The byte length contributed by a term equals the sum of the decoded sizes of its referenced chunks, minus any initial skip or final truncation when reconstructing sub-ranges.
Slicing within a term (for sub-range reconstruction) happens at byte granularity in the decoded output of the addressed chunk sequence.

Determinism and Integrity

The xorb hash binds the identity of the underlying chunk set to its content. If the xorb hash is correct and the specified chunk range is retrieved and decoded as defined, the resulting bytes are deterministic.
A file-level identity (e.g., a cryptographic hash of the reconstructed bytes) can be validated by reconstructing and hashing the result.

Example (Conceptual)

Assume a file is represented by the following ordered terms:

Term	Xorb hash (conceptual)	Chunk range
1	X1	[0, 5)
2	X2	[3, 8)
3	X1	[9, 12)

Reconstruction proceeds by obtaining chunks 0,1,2,3,4 from xorb X1, chunks 3,4,5,6,7 from xorb X2, and chunks 9,10,11 from xorb X1, decoding each contiguous range, and concatenating in the term order 1 → 2 → 3.

Serialization and Deserialization

This section summarizes how the term-based reconstruction is persisted and exchanged.

Serialization into shards (file info section)

A file’s reconstruction can be serialized into a shard as part of its file info section. Conceptually, this section encodes the complete set of terms that describe the file. When stored this way, the representation is canonical and sufficient to reconstruct the full file solely from its referenced xorb ranges.

Reference: shard format file info

Deserialization from the reconstruction API (JSON)

A reconstruction API can return a JSON object that carries the full reconstruction. This response is represented by a structure named “QueryReconstructionResponse”, where the terms key enumerates the ordered list of terms required to reconstruct the entire file. The terms list contains, for each term, the xorb identifier and the contiguous chunk index range to retrieve. Other fields may provide auxiliary details (such as offsets or fetch hints) that optimize retrieval without altering the meaning of the terms sequence.

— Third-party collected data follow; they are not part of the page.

{"compound": "YCuNiGe2", "space_group": "I-4m2, tetragonal", "method": "r2SCAN+rVV10", "remark": "doubtful: it includes the strain energy of another functional's geometry", "E_f [eV/atom]": -0.67}
{"compound": "CrPdFe3Ni", "space_group": "R3m, rhombohedral", "method": "AM05", "density of states N(E) averaged over approximately EF ± 0.4 eV [states/eV per atom]": 1.733, "DOS spin polarization near EF [%]": 6.45, "largest local spin magnetic moment μ_spin [μ_B]": 2.384}
{"compound": "Cd4SSe2Te", "space_group": "R3m", "method": "r²SCAN", "me* [m₀]": 0.09}
{"compound": "Ge2Bi2S2Te3", "space_group": "R3m, rhombohedral", "method": "r2SCAN+rVV10", "remark": "without LO-TO splitting", "top zone-centre optical mode [cm-1]": 241}
{"compound": "Cr3SnGe2", "space_group": "P6/mmm", "method": "HSE12s", "remark": "without LO-TO splitting", "top zone-centre optical mode [cm-1]": 404}
{"compound": "Cs3TaSeTe3", "space_group": "R3m, rhombohedral", "method": "DSH", "calculated energy band gap [eV]": 3.28}
{"compound": "NbWSSe3", "space_group": "P3m1, trigonal", "system": "at 4 GPa", "method": "r2SCAN+rVV10", "calculated energy band gap [eV]": 0.00}
{"compound": "Co4Ga3Ge", "space_group": "P4/mmm, tetragonal", "system": "+0.5% uniaxial strain along [110]", "method": "PBEsol", "remark": "without LO-TO splitting", "top zone-centre optical mode [cm-1]": 246}
{"compound": "FePdP", "space_group": "P4/nmm, tetragonal", "method": "HSE06", "remark": "doubtful", "average volume per atom [Å^3/atom]": 13.2}
{"compound": "Ga3Al2Bi3Sb2", "space_group": "C2, monoclinic", "system": "+0.8% biaxial strain in the (001) plane", "method": "SevenNet-l3i5 (machine-learned potential)", "remark": "without LO-TO splitting", "top zone-centre optical mode [cm-1]": 226}
{"compound": "VSe4", "space_group": "P4/mcc, tetragonal", "system": "on the lattice of NbSe4", "method": "r²SCAN", "density of states N(E) averaged over approximately EF ± 0.2 eV [states/eV per atom]": 0.342}
{"compound": "tin carbide", "space_group": "P42/mnm, tetragonal", "method": "B1WC", "calculated Eg^dir [eV]": 1.857}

Calculations on gaseous InFBr2 with rev-vdW-DF2//r²SCAN+rVV10 (remark: only r2SCAN+rVV10 has a lab check's verdict) yield a ΔE_dim per dimer, negative when the dimer is bound of -1.74 eV.

Calculations on gaseous Ga(OCH3)3 with rev-vdW-DF2//r²SCAN+rVV10 (remark: only r2SCAN+rVV10 has a lab check's verdict) yield a ΔE_dim per dimer, negative when the dimer is bound of -1.85 eV.

With rev-vdW-DF2//r²SCAN+rVV10, we obtain for gaseous AlF2I (remark: only r2SCAN+rVV10 has a lab check's verdict) a ΔE_dim per dimer, negative when the dimer is bound of -1.79 eV.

Reference: api.md, download protocol

Fragmentation and Why Longer Ranges Matter

Fragmentation refers to representing a file with many very short, scattered ranges across many xorbs. While this can maximize deduplication opportunities, it often harms read performance and increases overhead.

Meaning of fragmentation: The file’s byte stream is assembled from numerous small term ranges, potentially spanning many xorbs. This implies more lookups, more range fetches, and poorer locality.
Costs of fragmentation:
Larger reconstruction objects
Potentially more network requests (overhead per request)
Why prioritize longer ranges:
Fewer, longer ranges reduce round-trips and enable more sequential reads
Simpler scheduling and write patterns during reconstruction

In practice there is a balance: longer ranges improve reconstruction performance, while finer granularity can increase deduplication savings. Favoring longer contiguous chunk ranges within the same xorb, and coalescing adjacent or overlapping ranges when feasible, helps maintain good read performance without sacrificing correctness. In xet-core we use a fragmentation prevention mechanism that targets that the average term contains 8 chunks.